The second year is used to further narrow down one's interests and to continue exploring ideas and potential advisors for a dissertation topic. Coursework continues as students begin preparation for both preliminary field exams as well as to write the dissertation prospectus. In addition to the coursework, ongoing foreign-language or area study, and preparation for exams, students in their second year usually serve as a Graduate Student Instructors (GSIs) which are 20-hour per week positions.
During the third year, most students continue to GSI and complete their coursework in addition to taking their preliminary field exams. Political Science graduate students must show competency in three subfield specialties to be eligible to sit for the oral prospectus defense (known formally as the Qualifying Exam). Instead of sitting for three field exams, students have the option to "course out" of one field specialty by taking a prescribed set of three courses in the subfield.
Students may sit for the field exams as early as the begining of the second year, but if desired, students may sit for an exam in their second year and again in the third year. Field Exams are offered at the beginining of the Fall and Spring semesters. Students may also opt to take two exams in the same semester although leaving both exams for the spring of the third year is not recommended. All students are expected to have completed their two field exams, to have coursed out of a third field, and to have written and defended their dissertation prospectus by the end of the third year. All student funding packages include the Dean's Completion Fellowship (DCF), commonly known as the fourth year of funding in such packages. Successful defense of the research plan and submission of the necessary candidacy paperwork by June 30 of the third year confers the DCF which, while known as the "fourth year," is redeemable any time (and does not need to be used in consecutive semesters) over the following three years.

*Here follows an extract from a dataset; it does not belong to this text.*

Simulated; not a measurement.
{"formula": "MnNi6Ir", "space_group": "P4/mmm", "property": "relaxed structure and formation energy", "method": {"name": "r²SCAN", "program": "dft", "known_error": "On magnetic metals in our tests, it missed measured formation enthalpies by 0.08 eV per atom and volumes by 2% on average. Its competing phases and elements may have used any of our builds. Put on one zero, their energies agreed within 0.13 meV per atom in nine of ten, but about one magnetic run in fifty ended in another state."}, "notes": ["A learned potential took the relaxation's first steps, and DFT finished it. No distortion of lower symmetry was looked for, except any that an order of spins or orbitals brings, so the crystal may be unstable against one.", "The values with spin–orbit coupling rest on a further run, with no atom moved and the spins started along c. All the others leave it out.", "The hull is built from a list of measured and predicted phases of these elements, in the same method. Most of those were relaxed by a learned potential and then loosely by DFT, which in a few left the potential's cell as it was.", "In our tests the cohesive energies of 22 transition metals missed by 0.4 eV per atom on average, and a compound carries its elements' errors in proportion.", "The states at the Fermi level are averaged over about 0.1 eV.", "A label such as Ni1 counts that element's sites, in the structure's order.", "The formation energy is relative to antiferromagnetic δ-Mn (lower in r²SCAN than its usual form), ferromagnetic fcc Ni and fcc Ir.", "Our list of phases has no other structure of this formula, so none was compared.", "The magnetic orders were compared without spin–orbit coupling, which is strong on Ir, and can change which is lowest.", "r²SCAN can give a metal moments that are too large, or that the real one lacks, and can choose the wrong order."], "values": {"formation_energy_eV_per_atom": -0.086, "energy_above_hull_meV_per_atom": 31, "cohesive_energy_eV_per_atom": 4.87, "band_gap_eV": 0.0, "states_at_fermi_level_per_eV_per_atom": 0.97, "unenhanced_sommerfeld_coefficient_mJ_per_K2_per_mol_of_atoms": 2.28, "density_g_per_cm3": 10.81, "volume_Å3_per_atom": 11.51, "magnetic_order": "ferromagnetic", "kind_of_order_is_decided_in_this_method": true, "net_moment_μB_per_formula_unit": 9.84, "formation_energy_with_spin_orbit_eV_per_atom": -0.091, "band_gap_with_spin_orbit_eV": 0.0, "states_at_fermi_level_with_spin_orbit_per_eV_per_atom": 0.92, "dimensions_of_bonding": 3, "is_polar": false, "nearest_neighbours_Å": {"Ni–Ni": 2.51, "Mn–Ni": 2.52, "Ni–Ir": 2.52}, "neighbours": {"Mn": "12 Ni (4 at 2.52 and 8 at 2.55 Å) [cuboctahedron]", "Ni1": "2 Mn at 2.52 Å, 2 Ir at 2.52 Å and 8 Ni at 2.54 Å [cuboctahedron]", "Ni2": "8 Ni (2 at 2.51 and 6 at 2.54 Å), 2 Ir at 2.53 Å and 2 Mn at 2.55 Å [cuboctahedron]", "Ir": "12 Ni (4 at 2.52 and 8 at 2.53 Å) [cuboctahedron]"}, "shortest_distances_of_other_pairs_Å": {"Mn–Ir": 3.57, "Mn–Mn": 3.62, "Ir–Ir": 3.62}, "lowest_mixture_of_other_formulas": [{"formula": "Ni", "share_of_atoms": 0.75}, {"formula": "MnIr", "space_group": "P4/mmm", "share_of_atoms": 0.25, "formation_energy_eV_per_atom": -0.471, "structure_is_by_analogy": true}], "energy_above_that_mixture_meV_per_atom": 31}, "structure": {"cell": {"a": 5.046, "c": 3.615}, "sites": [["Mn", "1a", 0, 0, 0], ["Ni", "2f", 0, 0.5, 0], ["Ni", "4k", 0.2512, 0.2512, 0.5], ["Ir", "1c", 0.5, 0.5, 0]], "relaxed_in": "r²SCAN", "before_relaxation": {"source": "a calculated one from the Alexandria database", "space_group": "P4/mmm", "cell": {"a": 5.1, "c": 3.62}, "sites": [["Mn", "1a", 0, 0, 0], ["Ni", "2f", 0, 0.5, 0], ["Ni", "4k", 0.2504, 0.2504, 0.5], ["Ir", "1c", 0.5, 0.5, 0]]}}, "run_times": {"relaxation_and_ground_state": ["The learned potential PET-OMat, first guess at the structure, which DFT may not use (8 atoms): 7 s on 4 vCPUs (Intel Xeon).", "r²SCAN single point, 6 runs (spin-polarised): from 16 s (8 atoms, 175 k-points) to 81 s (16 atoms, 256 k-points, light settings) on 4 vCPUs (Intel Xeon), summing to 3.3 min.", "r²SCAN single point, 2 runs (spin-polarised): 12 s (16 atoms, 8×8×8 k-mesh) and 28 s (32 atoms, 128 k-points, light settings) on 16 vCPUs (AMD EPYC).", "r²SCAN relaxation, 2 runs (spin-polarised, 5 steps): 12 s (16 atoms, 6×6×6 k-mesh) and 13 s (8 atoms, 432 k-points) on 16 vCPUs (AMD EPYC).", "r²SCAN single point, 3 runs (spin-polarised, light settings): from 21 s (16 atoms, 224 k-points) to 67 s (32 atoms, 128 k-points) on 16 vCPUs, summing to 1.8 min.", "r²SCAN single point, 2 runs (16 atoms, spin-polarised, light settings): 83 s (256 k-points) and 87 s (224 k-points) on 4 vCPUs (Intel Xeon).", "r²SCAN single point with band energies (8 atoms, 882 k-points, bands at 228 k-points, spin-polarised): 23 s on 16 vCPUs (Intel Xeon).", "r²SCAN single point with density of states (8 atoms, 250 k-points, 2,000-point k-mesh for the density of states, spin-polarised): 8 s on 16 vCPUs (AMD EPYC).", "r²SCAN+SOC single point with density of states (8 atoms, 250 k-points, 2,000-point k-mesh for the density of states): 17 s on 16 vCPUs (AMD EPYC).", "Together these used 84 vCPU-minutes."]}}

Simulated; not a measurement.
{"formula": "BaV10O15", "space_group": "Cmce", "property": "surface energy and band edges", "of": {"face": "(0 0 1)", "terminations": ["V, with 2 V at 0.10 Å and 8 O at 1.13 Å beneath it as cut", "2 V, with BaO7 at 1.13 Å beneath it as cut"]}, "method": {"name": "r²SCAN+U (U = 1 eV on V) on a slab", "program": "dft"}, "notes": ["The cut parts a slightly buckled plane of atoms, and a face that ends in the whole plane can have very different values.", "The cut breaks 25.5 V–O (2.01 to 2.20 Å), 5.1 Ba–O (2.84 to 3.00 Å) and 3.4 V–V (2.51 Å) bonds per nm², for the two new faces together.", "The slab's two sides differ, so its energy and stress are their means, and any pair of numbers is in the order of the terminations.", "In the slab, the orbitals that have a U started from the crystal's own filling. The free atoms were slightly shaken. The outer ions' other fillings weren't searched, and one may lie lower.", "The slab is bare and stoichiometric. A learned potential (PET-OMat) chose its cut and starting positions, from which r²SCAN+U relaxed it, with its middle held.", "The remaining notes are on the crystal's structure and ground state.", "In our tests on oxides, the gap in r²SCAN with a U missed measured ones by 0.5 eV on average, and was about as often too wide as too narrow.", "r²SCAN+U can choose the wrong magnetic order, or give one to a crystal that really has none."], "caution": "Some of these results are doubtful; see the notes after them.", "values": {"mean_surface_energy_J_per_m2": null, "ionisation_energy_eV": null, "electron_affinity_eV": null}, "structure": {"cell": {"a": 11.58, "b": 10.174, "c": 9.547}, "sites": [["Ba", "4a", 0, 0, 0], ["V", "8f", 0, 0.1773, 0.3687], ["V", "16g", 0.1248, 0.0861, 0.6416], ["V", "16g", 0.2442, 0.166, 0.1186], ["O", "4b", 0.5, 0, 0], ["O", "8d", 0.2601, 0, 0], ["O", "8e", 0.25, 0.3223, 0.25], ["O", "8f", 0, 0.1573, 0.7542], ["O", "16g", 0.123, 0.2381, 0.5032], ["O", "16g", 0.1258, 0.0866, 0.2578]], "relaxed_in": "r²SCAN+U (U = 1 eV on V)", "starting_structure": "a measured one from the Crystallography Open Database", "slab": {"atoms": 104, "thickness_A": 19.1, "surface_cell": {"a": 7.69, "b": 7.73, "gamma": 82.6}}}, "ground_state": {"method": "r²SCAN+U", "program": "dft", "energy_above_hull_meV_per_atom": 0, "magnetic_order": "antiferromagnetic", "kind_of_order_is_decided_in_this_method": false}, "notes_on_the_results": {"notes": ["The slab, or the cell that it's set against, may not have kept the crystal's state of spins and orbitals. So its figures are unreliable, and none is given as a value.", "The remaining notes are on the crystal's structure and ground state.", "The magnetic order is undecided, since the lowest states are too close to rank with confidence.", "In its magnetic order, a distortion strains the crystal by up to 0.3% and shifts atoms by up to 0.01 Å, which is averaged out in the structure that is given."], "on_the_method": {"known_error": "None applies, since it gives no value."}}, "run_times": {"this_property": ["The learned potential PET-OMat, first guess at the structure, which DFT may not use (52 atoms): 10 s on 4 vCPUs (AMD EPYC).", "The learned potential PET-OMat, screening and relaxations of candidate slabs, 6 runs: from 7 s (at most 96 atoms) to 8.6 min (at most 200 atoms, 12 faces) on 16 vCPUs, summing to 13 min.", "r²SCAN+U single point, 7 runs (spin-polarised): from 8.5 min (52 atoms, 440 k-points) to 73 min (156 atoms, 40 k-points, cell with vacuum) on 32 vCPUs, summing to 4.4 h.", "r²SCAN+U single point, 7 runs (spin-polarised): from 94 s (52 atoms, 60 k-points) to 4.8 min (104 atoms, 16 k-points, cell with vacuum) on 16 vCPUs (AMD EPYC), summing to 22 min.", "r²SCAN+U relaxation in a fixed cell, 7 runs (spin-polarised): from 4.3 min (52 atoms, 60 k-points, 5 steps) to 32 min (104 atoms, 6 k-points, cell with vacuum, 28 steps) on 16 vCPUs (AMD EPYC), summing to 97 min.", "r²SCAN+U single point with band energies, 2 runs (52 atoms, bands at 1 k-point, spin-polarised): 39 s (16 k-points) and 64 s (45 k-points) on 16 vCPUs (AMD EPYC).", "HSE06 single point with band energies (52 atoms, 16 k-points, bands at 5 k-points, spin-polarised): 5.2 min on 32 vCPUs (AMD EPYC).", "Together these used 180 vCPU-hours.", "These runs were for 4 cuts of its faces together."]}}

In the fourth year, many students choose to stay in Berkeley and serve as a GSI as they prepare for an extended research trip. Since the DCF is deferrable until the sixth year, students often find that saving that fellowship and teaching in the fourth year helps them conduct library and other research in Berkeley before embarking on extended trips away. The fourth year is also when some students begin to apply for extramural fellowships to support their dissertation research.
Like the fourth year, the fifth is variable according to an individual's research schedule. Often this is a good year to use the DCF while in the field conducting research. This is also the time, if research is complete and writing has begun, to apply for finishing fellowships and extramural dissertation awards.
In the sixth year, students who do not have extramural or remaining campus or departmental fellowship support will return to the classroom to teach while completing the dissertation and entering the job market. Others teach as adjunct faculty at the many colleges and universities in the area, and some find research assistantships to fund the final year(s).